For the covering –
1 3/4 cups wheat/plain flour (maida),
1/4 cup fine rava (sooji),
Water as required,
1 tbsp Ghee or oil,
A pinch of salt.
For the stuffing –
2 cups of freshly grated coconut,
1 1/2 – 1 3/4 cup jaggery,
1/4 cup chopped dry fruits,
1 tsp ground elaichi (cardamom),
1 tbsp ghee.
Ghee or oil for deep frying.
Heat ghee in a pan and roast dry fruits for a minute. To that add coconut and jaggery and cook until jaggery melts. Cook on low-medium flame, stirring occasionally. Then add cardamom powder, mix and remove from flame.

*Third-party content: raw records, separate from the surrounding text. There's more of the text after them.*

Estimated by a model fitted to DFT

When rutile-structured RuO<sub>2</sub> (101) with a Pt<sub>3</sub>Sn (111) overlayer is calculated with ML-predicted r²SCAN+rVV10 (remark: this method has passed no lab check, and failed one on pairs that react), the W<sub>sep</sub> is 1.73 J m-2.

We ran ML-predicted r²SCAN+rVV10 on a Li<sub>3</sub>P (0001) (P6<sub>3</sub>/mmc)/TlInTe<sub>2</sub> (100) (I4/mcm) junction and found that its W<sub>sep</sub> is 0.33 J m-2.

When a CsHgF<sub>3</sub> (100) (Pm-3m)/CdSe (11-20) (P6<sub>3</sub>mc) junction is calculated with ML-predicted r²SCAN+rVV10, the W<sub>sep</sub> is 0.97 J m-2.

We ran ML-predicted r²SCAN+rVV10 on a W (110) (Im-3m)/Bi<sub>2</sub>S<sub>3</sub> (100) (Pnma) junction (remark: this method failed a lab check: work of separation) and found that its W<sub>sep</sub> is 2.29 J m-2.

When P63/mmc BaAgP(0001) on Fm-3m Na2Te(111) is calculated with ML-predicted r²SCAN+rVV10, the W<sub>sep</sub> is 0.93 J m-2.

When Fd-3m MgIn2S4(100) on P63mc GaN(11-20) is calculated with ML-predicted r²SCAN+rVV10, the W<sub>sep</sub> is 0.89 J m-2.

We ran ML-predicted r²SCAN+rVV10 on I4/mcm Nb5Si3(100) on Pm-3m YAg(110) and found that its W<sub>sep</sub> is 2.77 J m-2.

We ran ML-predicted r²SCAN+rVV10 on a WSi<sub>2</sub> (101) (I4/mmm)/In (101) (I4/mmm) junction and found that its W<sub>sep</sub> is 1.64 J m-2.

When I4/mmm TiH2(101) on P63/m LaBr3(11-20) is calculated with ML-predicted r²SCAN+rVV10 (remark: this method failed a lab check: work of separation), the W<sub>sep</sub> is 0.34 J m-2.

We ran ML-predicted r²SCAN+rVV10 on a BaMoO<sub>3</sub> (100) (Pm-3m)/YGe (111) (Cmcm) junction and found that its W<sub>sep</sub> is 1.99 J m-2.

When a CeO<sub>2</sub> (111) (Fm-3m)/K<sub>2</sub>Te (111) (Fm-3m) junction is calculated with ML-predicted r²SCAN+rVV10, the W<sub>sep</sub> is 0.28 J m-2.

When a ZrN (100) (Fm-3m)/Hf<sub>3</sub>AlN (001) (Cmcm) junction is calculated with ML-predicted r²SCAN+rVV10, the W<sub>sep</sub> is 2.57 J m-2.

When a Re (10-10) (P6<sub>3</sub>/mmc)/MgSb<sub>2</sub>O<sub>6</sub> (100) (P4<sub>2</sub>/mnm) junction is calculated with ML-predicted r²SCAN+rVV10 (remark: this method failed a lab check: work of separation), the W<sub>sep</sub> is 3.08 J m-2.

We ran ML-predicted r²SCAN+rVV10 on a LaZn (110) (Pm-3m)/ZrSe<sub>3</sub> (001) (P2<sub>1</sub>/m) junction (remark: this method failed a lab check: work of separation) and found that its W<sub>sep</sub> is 2.03 J m-2.

When Fm-3m LaS(100) on Fm-3m PbTe(100) is calculated with ML-predicted r²SCAN+rVV10 (remark: this method failed a lab check: work of separation), the W<sub>sep</sub> is 0.83 J m-2.

When a PrMg<sub>2</sub> (111) (Fd-3m)/NbN (100) (Fm-3m) junction is calculated with ML-predicted r²SCAN+rVV10, the W<sub>sep</sub> is 2.13 J m-2.

We ran ML-predicted r²SCAN+rVV10 on a CuAlS<sub>2</sub> (110) (I-42d)/HoNiSb (110) (F-43m) junction and found that its W<sub>sep</sub> is 1.2 J m-2.

We ran ML-predicted r²SCAN+rVV10 on KSmS2(0001) (R-3m) on top of K2PtCl6(100) (Fm-3m) and found that its W<sub>sep</sub> is 0.58 J m-2.

We ran ML-predicted r²SCAN+rVV10 on an Au (111) (Fm-3m)/ThGe (100) (Fm-3m) junction and found that its W<sub>sep</sub> is 2.28 J m-2.

We ran ML-predicted r²SCAN+rVV10 on Pnma NiSi(001) on P63/mcm Ta5N6(10-10) and found that its W<sub>sep</sub> is 3.29 J m-2.

When a KSmS<sub>2</sub> (0001) (R-3m)/CdS (0001)A (P6<sub>3</sub>mc) junction is calculated with ML-predicted r²SCAN+rVV10, the W<sub>sep</sub> is 0.39 J m-2.

We ran ML-predicted r²SCAN+rVV10 on an AuSn<sub>4</sub> (001) (Ccce)/CoPt (001) (P4/mmm) junction and found that its W<sub>sep</sub> is 3 J m-2.

We ran ML-predicted r²SCAN+rVV10 on a PtGe (001) (Pnma)/Sr<sub>2</sub>NI (11-20) (R-3m) junction (remark: this method failed a lab check: work of separation) and found that its W<sub>sep</sub> is 1.38 J m-2.

We ran ML-predicted r²SCAN+rVV10 on a Ru (10-10) (P6<sub>3</sub>/mmc)/NiSb (10-10) (P6<sub>3</sub>/mmc) junction and found that its W<sub>sep</sub> is 2.75 J m-2.

When Fddd TiSi2(001) on Pmmn Cu3Sn(100) is calculated with ML-predicted r²SCAN+rVV10, the W<sub>sep</sub> is 2.56 J m-2.

We ran ML-predicted r²SCAN+rVV10 on P6/mmm TaB2(10-12) on Imma SiB3(100) (remark: this method failed a lab check: work of separation) and found that its W<sub>sep</sub> is 3.92 J m-2.

When Fm-3m PaAs(100) on Fm-3m Cu(110) is calculated with ML-predicted r²SCAN+rVV10, the W<sub>sep</sub> is 2.19 J m-2.

We ran ML-predicted r²SCAN+rVV10 on Pm-3m LiTl(100) on P-62m Pt2Ge(10-10) and found that its W<sub>sep</sub> is 2.27 J m-2.

When a PdGa (100) (P2<sub>1</sub>3)/Hf (10-11) (P6<sub>3</sub>/mmc) junction is calculated with ML-predicted r²SCAN+rVV10, the W<sub>sep</sub> is 3.34 J m-2.

We ran ML-predicted r²SCAN+rVV10 on a Nb (110) (Im-3m)/RbLuSe<sub>2</sub> (10-14) (R-3m) junction (remark: this method failed a lab check: work of separation) and found that its W<sub>sep</sub> is 1.05 J m-2.

We ran ML-predicted r²SCAN+rVV10 on a Cu<sub>6</sub>Sn<sub>5</sub> (100) (C2/c)/Pt (111) (Fm-3m) junction and found that its W<sub>sep</sub> is 3.28 J m-2.

When a NaCl (100) (Fm-3m)/Ba<sub>2</sub>In<sub>2</sub>O<sub>5</sub> (100) (Ima2) junction is calculated with ML-predicted r²SCAN+rVV10, the W<sub>sep</sub> is 0.41 J m-2.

To prepare the cover; combine all the ingredients and knead a dough similar to the chapati dough.
To prepare modaks; divide the dough into small lemon size balls. Divide the stuffing into equal portions. Roll each ball into a round of about 3″ diameter. Place one portion (around a spoonful) of stuffing in the center of it, give small folds by pinching at equal distance, to bring edges together. Seal the top. Prepare all the modaks in similar way. Heat oil/ghee in a kadhai for deep frying, on medium flame. When hot, drop few modaks at a time and fry them on medium flame until evenly brown and crisp. Serve hot.
Modaks should be fried as soon as they are prepared, else they will crack. If you have to prepare them in advance then cover them with a damp cloth.